Brent crude was up 0.5 percent, to $101.79 a barrel at 10:12 am. The benchmark touched three-week highs on Wednesday after the Saudi energy minister flagged the possibility that the Organization of the Petroleum Exporting Countries and its allies, known as OPEC+, will cut production to support prices.
Here’s how oil and gas stocks are faring today
Stock Change
HINDPETRO1.09%
IOC0.99%
OIL0.92%
ONGC0.88%
GAIL0.87%
BPCL0.82%
RELIANCE0.65%
CASTROLIND0.62%
GUJGASLTD0.39%
PETRONET0.35%
AEGISCHEM0.23%
MGL0.19%
ATGL-0.23%
IGL-0.27%
GSPL-0.46%
Source: NSE
ONGC shares rose over a percent in intraday trade, a PTI report suggested that the oil producer has relaunched a tender to sell gas from its KG fields at a higher price of $15 per metric million British thermal unit (mmBtu) as it looks to capitalise on a global surge in energy prices.
The firm sought bids for the sale of 0.75 million standard cubic meters per day of gas for one year from the KG-DWN-98/2 (KG-D5) fields in the Bay of Bengal, according to the tender document cited by PTI.
Chennai Petro shares were down close to 2 percent, a day after the company’s board approved a joint venture with Indian Oil Corporation and seed equity investors to implement 9 million metric tonnes per annum (MMTPA) refinery project at Cauvery Basin refinery for Rs 31,580 crore. Seed equity investors include Axis Bank, HDFC Life, ICICI Bank, ICICI Prudential, SBI Life.
The firm’s board has also approved an equity investment of upto Rs 2,570 crore by Chennai Petroleum Corporation in the JV.
Meanwhile, global brokerage Jefferies is positive on city gas companies as it believes the domestic gas allocation hike has created room to defend earnings before interest, taxes, depreciation, and amortisation (EBITDA)/scm.
Gujarat Gas could surprise positively if it receives its contracted spot volumes in the second half of the fiscal, it said. However, the brokerage sees an earnings downside risk of 7-22 percent if the company fails to procure spot volume at $30.
Independent market expert Kush Ghodasara said oil prices are trading around a 200-day average after reaching an all-time high in February.
"This quick rise in prices has given an edge on margins to oil marketing companies (OMCs) but they had to take a bit hit on profits as the government had not passed on 100 percent to consumers. If the oil price international stays around $95, OMC’s shall have a good quarter," told CNBCTV18.com.

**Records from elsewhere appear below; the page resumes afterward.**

DFT results

zinc blende SiGe [F$\bar{4}$3m, no. 216], +1% uniaxial strain along [110]
functional: MS0
cell volume per atom: 21 Å³/atom

Ti4ZnCoN2 [Amm2], -1.2% biaxial strain in the (010) plane
functional: DFT (r2SCAN)
cell volume per atom: 12 Å³/atom

Ti3Cu4Si2 [P-62m]
functional: r2SCAN+SOC
cell volume per atom: 13 Å³/atom

Mg$_{2}$CdO$_{3}$ [P$\bar{3}$m1, no. 164], +0.8% biaxial strain in the (10-10) plane
functional: DFT (LDA)
cell volume per atom: 10 Å³/atom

Calculated properties

r2SCAN run on SrWO4 (P4/nbm, #125) finished: nearest neighbours (W–O) = 1.79 Å, nearest neighbours (Sr–O) = 2.60 Å
r2SCAN run on Sr3VO6 (Cmc21) finished: nearest neighbours (V–O) = 1.71 Å, nearest neighbours (Sr–O) = 2.37 Å
r2SCAN run on Ca2Mg2As2O (I4/mmm, #139) finished: nearest neighbours (Mg–O) = 2.10 Å, nearest neighbours (Ca–O) = 2.48 Å, nearest neighbours (Mg–As) = 2.87 Å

Ghodasara's top pick is Reliance Industries for the long term. "Any correction to Rs 2,400 is an opportunity to buy for a target of Rs 3200 in a year," he said.
He added that if oil prices sustain above $95 for the next two days, then a move to $111 can be expected in a month.

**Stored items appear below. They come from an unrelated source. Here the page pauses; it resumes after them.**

Calculated properties

NbWC (P3m1, no. 156), uniaxial [112̄0] strain of -0.5%
functional: vdW-DF-C09
mean atomic volume: 13.1 Å³/atom

TiTa₂IrCo₈ (Cm, no. 8), biaxial ε∥ = +2%, (001) plane
functional: GGA-PBE
lattice parameter a: 9.121 Å
b: 5.301 Å
cell length c: 6.247 Å
theoretical density: 11.80 g/cm3
mean distance to the closest neighbouring atom: 2.548 Å
d_min(Ta–first shell): 2.553 Å

3C-germanium carbide, biaxial ε∥ = +1%, (001) plane
functional: GFN1-xTB (tight binding)
harmonic mean of the directional hole effective masses: 0.491 m_e
energy relative to the unstrained structure: 2.203 meV/atom
⟨σ∥⟩ (tension positive): 2.806 GPa

indium(II) sulfide (P6₃mc, no. 186)
functional: r²SCAN
mean atomic volume: 27.6 Å³/atom
experimental value: InS (Pnnm): volume 23.29 Å³/atom (diffraction)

Simulation summary

When TiPt2S3Se3 (P3m1) ((0001) plane strained biaxially by +1.6%, remaining dimensions unchanged) is calculated with rev-vdW-DF2, the calculated band gap is 0.0 eV.
When Sc4RhCo2Hg (R-3m) (-1.2% equibiaxial strain in (0001)) is calculated with GGA-PBEsol, the calculated band gap is 0.0 eV.
When Sr2CaBr6 (C2/m) (uniaxial [001] strain of +1.5%) is calculated with GLLB-SC, the calculated band gap is 7.8 eV.
We ran HSE on Sc5RhAu4 (P4/mmm) and found that its calculated band gap is 0.0 eV.
When Mg2GeS4 (Fd-3m) is calculated with HSEsol, the calculated band gap is 1.3 eV.
We ran GW (G0W0 from HSE06) on C10H10Br4N2Pt (C2/m) and found that its calculated band gap is 3.0 eV.
When Ti5Al2C3 MAX phase (-1% equibiaxial strain in (11-20)) is calculated with HSE12, the calculated band gap is 0.0 eV.
When ordered Ga0.2Al0.8N (I-4) (uniaxial [110] strain of +2%) is calculated with DD-r2SCANH, the calculated band gap is 5.3 eV.
When YOI (R-3m) is calculated with rev-vdW-DF2, the calculated band gap is 2.0 eV.
We ran r²SCAN on Ta7Pt6 (R-3m) (uniaxial [11-20] strain of -1%) and found that its calculated band gap is 0.0 eV.
When PbO2 (Pnma) is calculated with v2-sregTM, the calculated band gap is 0.0 eV. In experiments on PbO2 (β, P42/mnm), the optical gap is 1.7 eV.
When Ba3ZnP2O (P4/mmm) (pressure: 3 GPa) is calculated with GW (G0W0 from r2SCAN), the calculated band gap is 1.2 eV.
When Ru2Ir3Ag3 (Pmm2) is calculated with HSE12, the calculated band gap is 0.0 eV.
When Rb2SnBr2I2 (I4/mmm) is calculated with HSEsol, the calculated band gap is 1.5 eV.
When Sc2SbO2 (I4/mmm) is calculated with optB88-vdW, the calculated band gap is 0.0 eV.
We ran HISS+SOC on ordered PbSnSe1.5Te0.5 (Amm2) and found that its calculated band gap is 0.4 eV.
Computed values

When the band of the C-C stretch of CH bonded to two C (mixed with the skeletal bend at CH bonded to two C; bend of CH bonded to two C; the 4th highest in wavenumber of 4 such; one mode per cell) at the reacting site after the step O-H* + SiPh(OMe)3 → O-SiPh(OMe)2* + MeOH on (101) surface of α-cristobalite SiO₂ with 4.9 Q³ silanols/nm² (1.6 nm² cell) is calculated with GGA-PBEsol (remark: not checked against measurements; the product may have lower forms; rough, from few k-points), the per-cell infrared absorption intensity summed over x and y in the surface plane is 0.3 km/mol.
When the band of the symmetric C-H stretch of CH2 bonded to C and N (the lower in wavenumber of 2 such; one mode per cell) at the reacting site after the step O-H* + Hf(NEtMe)4 → O-Hf(NEtMe)3* + HNEtMe on OH/H-terminated Si(100)-(2×1) (one of each per dimer, all OH on the same side of the dimer row) (1.2 nm² cell) is calculated with rev-vdW-DF2 (remark: not checked against measurements; the product may have lower forms), the out-of-plane IR intensity per cell is 10 km/mol.
We ran GGA-PBEsol on the band of the scissor of NH2 bonded to Hf and Si (the higher in wavenumber of 2 such; one mode per cell) at the reacting site after the step N-H* + Hf(OMe)4 → N-Hf(OMe)3* + MeOH on β-Si3N4(0001) with 6.0 NH2 and 6.0 NH per nm² (1.5 nm² cell) (remark: not checked against measurements; the product may have lower forms) and found that its out-of-plane IR intensity per cell is 19 km/mol.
| Compound | Space group | Case | Method | Remark | Result | experiment |
|---|---|---|---|---|---|---|
| Al₃Cu₂NiZrSc₂ | Amm2 | - | LDA | - | density of states within about 0.2 eV of the Fermi level 0.608 states/eV per atom | - |
| Cr₅RbS₈ | C2/m | +1% isotropic strain within the (001) plane | r²SCAN | - | net moment 1.1 μB/atom | - |
| Y₈Te₃ | R3̄m | at a pressure of 2 GPa | r²SCAN | - | volume 31 Å³/atom | - |
| VNbCaO₆ | P1̄ | P1̄ chemical order, 67% hetero-pairs | MACE-MPA-0 (machine-learned potential) | - | bulk modulus 84 GPa | - |
| Rb₂TeCl₄I₂ | I4/m | - | sX-LDA | - | volume 33 Å³/atom | - |
| USbTe | P4/nmm | - | HSE06 | - | density of states within about 0.2 eV of the Fermi level 0.297 states/eV per atom; spin polarisation near the Fermi level 55.58 %; largest spin moment on one atom 2.702 μB | ordered moment 1.93 μB (tetragonal P4/nmm, single crystal, for U, magnetization) |
| BiNb₂S₆ | C2/m | - | MACE-MPA-0 (machine-learned potential) | doubtful: it relaxed to a cell whose proportions differ from the given one's by over 8%; without LO-TO splitting | top optical phonon 328 cm-1 | - |
| NiCo₂Ru | Cm | - | PET-OMat-S (machine-learned potential) | without LO-TO splitting | top optical phonon 255 cm-1 | - |
| Mg₂BeTe₂Se | Cm | - | r²SCAN | - | mean electron mass 0.25 m_e | - |
| Cd₂Mg₂S₃Se | R3̄m | - | LDA | doubtful: the gap is so narrow that the bands may be inverted | hole mass (harmonic mean over directions) 0.413 m_e | - |
| Zn₂Ag₂Sr₃As₄ | P3̄m1 | at the lattice parameters of Sr₃Ag₂Zn₂P₄ | optPBE-vdW | - | density of states within about 0.4 eV of the Fermi level 0.091 states/eV per atom | - |
| Ge₄Si₇C | P3m1 | +1.5% isotropic strain within the (0001) plane | PET-MAD-S 1.6 (machine-learned potential) | - | energy relative to the unstrained cell 5.121 meV/atom; mean in-plane stress, positive in tension 2.763 GPa | - |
We ran HSE06 + SOC on the Hg₀.₁₈₇₅Zn₀.₆₈₇₅Cd₀.₁₂₅Te/InAs₀.₂₅P₀.₄₃₇₅Sb₀.₃₁₂₅ interface on CdSe₀.₇₅Te₀.₂₅(110) (remark: this method failed a lab check: barrier for electrons) and found that its ΔEc (second layer relative to the first layer) is -0.924 eV.

We ran r²SCAN+rVV10 on Fm-3m Al(111) on P-3m1 CaCd2As2(0001) (remark: this method failed a lab check: work of separation) and found that its W_sep is 0.927 J/m2.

At the DD-PBE0 level, an interstitial O2 molecule in amorphous InGaZnO4 (cooled at 3 K/ps) (mean over sites beside voids) (remark: a learned potential made the glass; not checked against measurements, and a related check on crystals missed) shows a transition level below conduction band (0/-2) of 0.94 eV, a transition level below conduction band (0/-1) of 1.05 eV and a transition level below conduction band (-1/-2) of 0.83 eV.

Simulation summary

hexagonal Hf₂ZrO₃ in P6̄2m | DFT-r2SCAN | formation enthalpy: -2.84 eV per atom
cubic Ti₄Ni₂O in Fd3̄m | DFT-r2SCAN | formation enthalpy: -1.15 eV per atom
cubic Ti₃WC in Pm3̄m | DFT-r2SCAN | formation enthalpy: -0.25 eV per atom
hexagonal LuYO₃ in P6₃/mmc | DFT-r2SCAN | formation enthalpy: -3.79 eV per atom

First-principles data

ZnNiO2 in Pmmm by AM05 (remark: doubtful: it includes the strain energy of another functional's geometry) -> formation energy from the elements -0.96 eV/atom
Ba4Pd4Li3AuZn4 in R3m by PBEsol -> average volume per atom 23.5 Å³ per atom
Pt5Zn3 in Pbam by r2SCAN -> mass per unit volume 16.76 g/cm^3, mean nearest-neighbour distance 2.638 Å, cell length a 5.432 Å, b 10.78 Å, c 3.962 Å, average nearest-neighbor distance at the 12-coordinate Zn site 2.741 Å
triclinic C6H16Ga2Cl4N2 in P-1, on the lattice of C6H16Al2Cl4N2 by HSE06+D3 -> computed energy gap 6.23 eV
tetragonal Ce2CuO4 in I4/mmm by SevenNet-l3i5 (machine-learned potential) -> bulk modulus K 126 GPa
tetragonal Sr3Ga2Cu2O5Se2 in I4/mmm by SevenNet-l3i5 (machine-learned potential) -> average volume per atom 15.5 Å³ per atom
NbWGaC in Pm by r2SCAN -> density of electronic states g(E) within roughly 0.2 eV on either side of the Fermi level 0.439 states/eV per atom
Li6TaBiO8 in Fmm2 by SCAN+rVV10 -> computed direct band gap 2.717 eV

DFT results

HSE run on Na24Er7ScBr48 (space group #2) (remark: 4f levels left out) finished: computed band-gap energy = 4.74 eV
HSE run on 2H-CuAlO2 (space group #194) finished: computed band-gap energy = 3.48 eV
DD-r2SCANH with spin-orbit coupling run on ordered Mg0.6Cd0.4Te (space group #160) finished: computed band-gap energy = 2.48 eV
HSE run on Pb2TeO5 (space group #15) finished: computed band-gap energy = 3.37 eV
HSE06+D3 run on Mg2Ga2S5 (space group #164) finished: computed band-gap energy = 2.54 eV
an optimally tuned hybrid with spin-orbit coupling run on ordered CuAlSe0.5S1.5 (space group #5) finished: computed band-gap energy = 3.21 eV
DD-RSH-CAM run on MgCrO4 (space group #63) finished: computed band-gap energy = 5.64 eV
r2SCANh run on Al4V2O9 (space group #165) finished: computed band-gap energy = 1.83 eV
r2SCAN+rVV10 run on FeB2 (space group Pnma) finished: computed band-gap energy = 0.54 eV
HSE run on Ba5Cr5O14 (space group P-3m1) finished: computed band-gap energy = 1.93 eV
B3LYP run on Ba7ZnW8O32 (space group #1), non-spin-polarized finished: computed band-gap energy = 6.12 eV
HSEsol run on Cu24Ta7PSe32 (space group #215) finished: computed band-gap energy = 2.08 eV
HSE run on In2Ti2O7 (space group C2/m) finished: computed band-gap energy = 4.88 eV
r²SCAN run on Hf2ZrN4 (space group #12) finished: computed band-gap energy = 1.26 eV
HSE run on RuW23N48 (space group C222) finished: computed band-gap energy = 0.94 eV
HSE run on NaAsTeO6 (space group #163) finished: computed band-gap energy = 4.76 eV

Deven Choksey of KRChoksey also suggests buying any dip in the RIL stock price. "We continue to believe that it is a 25 percent kind of an appreciation provider on a yearly basis at least for the next five years," he told CNBC-TV18.
Sumit Pokharna, Vice President - Fundamental Research, Kotak Securities Ltd believes higher oil and gas prices are positive for upstream exploration companies like ONGC, OIL India, RIL, etc. However, government policies play a crucial role so far as their profitability is concerned, he said.

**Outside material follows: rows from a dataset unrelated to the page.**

Simulation summary

r²SCAN+rVV10 run on Mg2Zn2SiN4 (P-1) finished: net magnetic moment = 0.0 μB per atom
r²SCAN+rVV10 run on Hg2SnS4(112) slab (P-42m) finished: surface energy = 0.4 J/m²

Simulation summary

Task: estimate the HSE06 hybrid DFT result for MgScGe2 (space group P4/mmm, no. 123).
Answer: elastic constant C33 158.3 GPa, elastic constant C44 18.44 GPa, Poisson's ratio (Hill average) 0.355, longitudinal speed of sound in a polycrystal 4.726 km/s, transverse speed of sound in a polycrystal 2.243 km/s and elastic Debye temperature 284.0 K

Q: What does TM give for Fe2CuAl3 (space group P4/mmm, no. 123)?
A: The density of states within about 0.2 eV of the Fermi level is 0.771 states/eV per atom, the spin polarisation near the Fermi level is -14.91 % and the largest spin moment on one atom is 0.083 μB.

Q: What does r2SCAN meta-GGA give for ordered Cs2Se0.5S2.5 (space group Cm, no. 8) (in the Fr4SeS5 lattice)?
A: The mean distance to the nearest neighbour is 2.708 Å and the mean distance from the Cs site to its first shell of neighbours is 3.894 Å.

Task: estimate the r2SCAN meta-GGA result for MgPtPd2 (space group P4/mmm, no. 123) (-2% isotropic strain within the (001) plane) (remark: doubtful).
Answer: energy relative to the unstrained cell 4.961 meV/atom

Task: estimate the SevenNet-l3i5 (machine-learned potential) result for Ga2Al3P3N2 (space group R3m, no. 160).
Answer: shear modulus (Hill average) 40.47 GPa, Young's modulus (Hill average) 105.8 GPa, elastic constant C11 136.4 GPa, elastic constant C12 63.30 GPa, elastic constant C13 56.89 GPa and elastic constant C33 210.0 GPa

Task: estimate the SevenNet-0 (machine-learned potential) result for B3AlP3As (space group Amm2, no. 38).
Answer: lowest optical phonon at the zone centre (negative if imaginary) 77.58 cm⁻¹

Q: What does r2SCAN meta-GGA give for AlGa3TiO8 (space group Cm, no. 8) (P = 10 GPa)?
A: The lattice constant a is 11.63 Å, the lattice constant b is 2.965 Å, the lattice constant c is 9.375 Å, the density is 5.147 g/cm³, the mean distance to the nearest neighbour is 1.837 Å and the shortest distance from Ti to its first shell of neighbours is 1.873 Å.

In experiments on CdSnP2 (I-42d), the band gap is 1.17 eV (chalcopyrite, direct, lowest interband transition A).
Task: estimate the DFT-LDA result for cadmium tin phosphide chalcopyrite.
Answer: calculated band gap 0.19 eV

Compound	Symmetry	Case	Theory	Result	experiment
YRu$_{2}$P$_{2}$	I4/mmm	+1% uniaxial deformation along [001]	r2SCAN+SOC	volume per atom 15.7 Å³ per atom	-
zinc blende ZnS	-	+1.6% uniaxial deformation along [001]	GW (G₀W₀@PBE)	calculated direct band gap 3.077 eV	unstrained ZnS (sphalerite, F-43m): band gap 3.6 eV (at Γ)
MgSnCSe	R3m	-0.8% uniaxial deformation along [11$\bar{2}$0]	LDA	calculated band gap E$_{g}$ 0.00 eV	-
ordered Mg$_{0.5}$Zn$_{0.5}$O	Cmmm	+1.6% biaxial strain parallel to (001), zero out-of-plane strain	PBE	strain energy 4.458 meV atom⁻¹; mean in-plane stress σ$_{∥}$ (positive = tensile) 3.400 GPa	-
GaAlO3	R32	-	r2SCAN	B$_{0}$ 246 GPa	-
ordered Sr$_{0.5}$Ba$_{0.5}$HfO$_{3}$	P4/mmm	-	PBEsol	volume per atom 14.1 Å³ per atom	-
ordered Ge$_{0.875}$Si$_{0.125}$	Cmm2	under biaxial strain of +2% in the (001) plane	PBEsol	strain energy 8.676 meV atom⁻¹; mean in-plane stress σ$_{∥}$ (positive = tensile) 2.985 GPa	-
In$_{2}$GaP$_{3}$	Cm	-1.5% biaxial strain parallel to (001), zero out-of-plane strain	PET-OMAD-S (machine-learned potential)	strain energy 5.685 meV atom⁻¹; mean in-plane stress σ$_{∥}$ (positive = tensile) -2.653 GPa	-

He is negative on OMCs as he is of the view that OMCs will be under pressure till the time crude oil falls meaningfully or they are allowed to increase the prices.
He highlighted that domestic retail fuel margins have again started to weaken.
"We are very positive on city gas distribution companies like IGL, MGL, and Gujarat Gas from a long-term perspective. Given the government's thrust on less polluting fuels like natural gas and the rising demand for gas, we believe CGDs have strong growth potential. City gas distribution companies are effectively monopolies with strong growth and pricing power," he told CNBCTV18.com.
Pokharna expects crude oil prices to remain elevated given current geo-political issues. Removal of sanctions on Iran or any relief on the Russia-Ukraine issue can lead to crude oil prices cooling down.
"We are heading towards winter and demand for fuel will rise which can again push oil and gas prices higher," he added.